Reproducible in Jython 2.5.2 and Jython 2.7b1>> import html5lib import html5lib Traceback (most recent call last): File "<stdin>", line 1, in <module> File "lib/html5lib/__init__.py", line 14, in <module> from html5parser import HTMLParser, parse, parseFragment File "lib/html5lib/html5parser.py", line 33, in <module> import inputstream UnicodeDecodeError: 'unicodeescape' codec can't decode bytes in position 48-54: illegal Unicode character
What is the expected output? What do you see instead?
jython cannot read inputstream.py.Please provide any additional information below.
inputstream.py contains some seriously broken Unicode characters in the range 0xD800-0xDFFF, which are known as "unpaired surrogates".

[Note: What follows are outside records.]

DFT results

Q: What does OFR2 give for trigonal ZrHfN (space group P3m1)?
A: The density of states within about 0.2 eV of the Fermi level is 0.873 states/eV per atom and the mean Fermi velocity is 2.779 10⁵ m/s.

Task: estimate the PET-MAD-S 1.6 (machine-learned potential) result for neutral V_Y in trigonal Al3AgY3Ge2 (space group P31m) (relative to the pure elements, supercell of 27 atoms).
Answer: formation energy 2.52 eV

Task: estimate the PBEsol result for trigonal TaWVC3 (space group P3m1).
Answer: density of states within about 0.4 eV of the Fermi level 0.478 states/eV per atom

Task: estimate the TM result for a (110) slab of cubic Cu2ScMg (space group Fm-3m) (8.9 Å thin film).
Answer: work function 3.69 eV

DFT results

Within HSE06 ΔSCF on r2SCAN+rVV10 geometries, a surface O atom (bonded to Al, and to Si of the adsorbate; accepting an H bond from O; 0.4 Å below the adsorbate-free surface's top heavy atom) beside reacted SiMeCl3 (split into CH3Cl2Si (on O) and Cl (with no bond to the surface)) on amorphous Al₂O₃ with 7.2 OH groups/nm² (0.90 nm⁻² coverage) (remark: its lab check passed, but had no case like this; one small patch, and a learned potential made the glass; the surface is metastable, as it has a lower form; other products may be lower) is found to have a binding energy E_b of the oxygen 1s level with respect to the vacuum level of the surface without adsorbates (calibrated to one measured line) of 536.64 eV and an oxygen 1s core-electron binding energy shift (ΔCEBE) from the same level in the substrate of 0.65 eV. A surface O atom (bonded to H and Si, and to Sn of the adsorbate; 0.3 Å below the adsorbate-free surface's top heavy atom; one of 2 alike) beside intact adsorbed SnF4 on OH-terminated α-cristobalite SiO₂(101) bearing 4.9 single Si–OH groups per square nanometer (0.61 nm⁻² coverage) was studied in r2SCAN ΔSCF on r2SCAN+rVV10 geometries (remark: its lab check passed, but had no case like this), where its binding energy E_b of the oxygen 1s level with respect to the vacuum level of the surface without adsorbates (calibrated to one measured line) equals 539.73 eV, its oxygen 1s core-electron binding energy shift (ΔCEBE) from the same level in the substrate equals 1.76 eV, its O 1s BE shift from the substrate line (initial-state part only) equals 1.53 eV and its final-state term of ΔE_B(O 1s) relative to the substrate peak equals 0.23 eV. A surface O atom (bonded to 3 Hf; 1.2 Å below the surface's top heavy atom; one of 3 alike) of hydroxylated monoclinic HfO2(-111), with 2.3 terminal OH and 2.3 bridging OH per nm² was studied in HSE06 ΔSCF on r2SCAN+rVV10 geometries (remark: its lab check passed, but had no case like this), where its O 1s photoelectron peak position on a vacuum-referenced binding-energy scale calibrated with one experimental line equals 535.15 eV and its oxygen 1s core-electron binding energy shift (ΔCEBE) from the same level in the substrate equals -0.04 eV.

DFT results

- AcAl3(BO3)4 [R32]: r²SCAN valence-band hole effective mass within the ab plane 1.1 m0, c-axis hole mass mh,c 2.7 m0
- Cs6WAs4 [P63mc]: r²SCAN+rVV10 enthalpy of formation -0.57 eV/atom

Simulation summary

Task: estimate the r²SCAN+rVV10 result for AgSe6Tl3Zr2 (C2/m, no. 12).
Answer: main component Vzz of the EFG tensor at Ag -2.33 ×10²¹ V/m², asymmetry parameter of the electric field gradient at Ag 0.78, main component Vzz of the EFG tensor at Zr -1.80 ×10²¹ V/m², asymmetry parameter of the electric field gradient at Zr 0.13, Zr quadrupolar coupling magnitude 7.68 MHz and highest nuclear quadrupole resonance frequency of zirconium 2.30 MHz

This has been closed as wont-fix: http://bugs.jython.org/issue1836
It may be necessary to modify inputstream.py to not use these unicode character literals when running in Jython.
n.b. a test for Jython:
import platform JYTHON = (platform.system() == 'Java')
Apr 7 (2 days ago) geoffers
As I just commented on the Jython bug, I believe this is a bug in Jython not implemented Python as it is documented. I don't particularly want to add in hacks for a bug in Jython.
Apr 7 (2 days ago) geoffers
Furthermore, if I do add a hack for it, we go into an infinite loop in the testsuite. I'm changing this bug to a more generic support Jython bug — no timeframe or even decision whether this is likely to happen.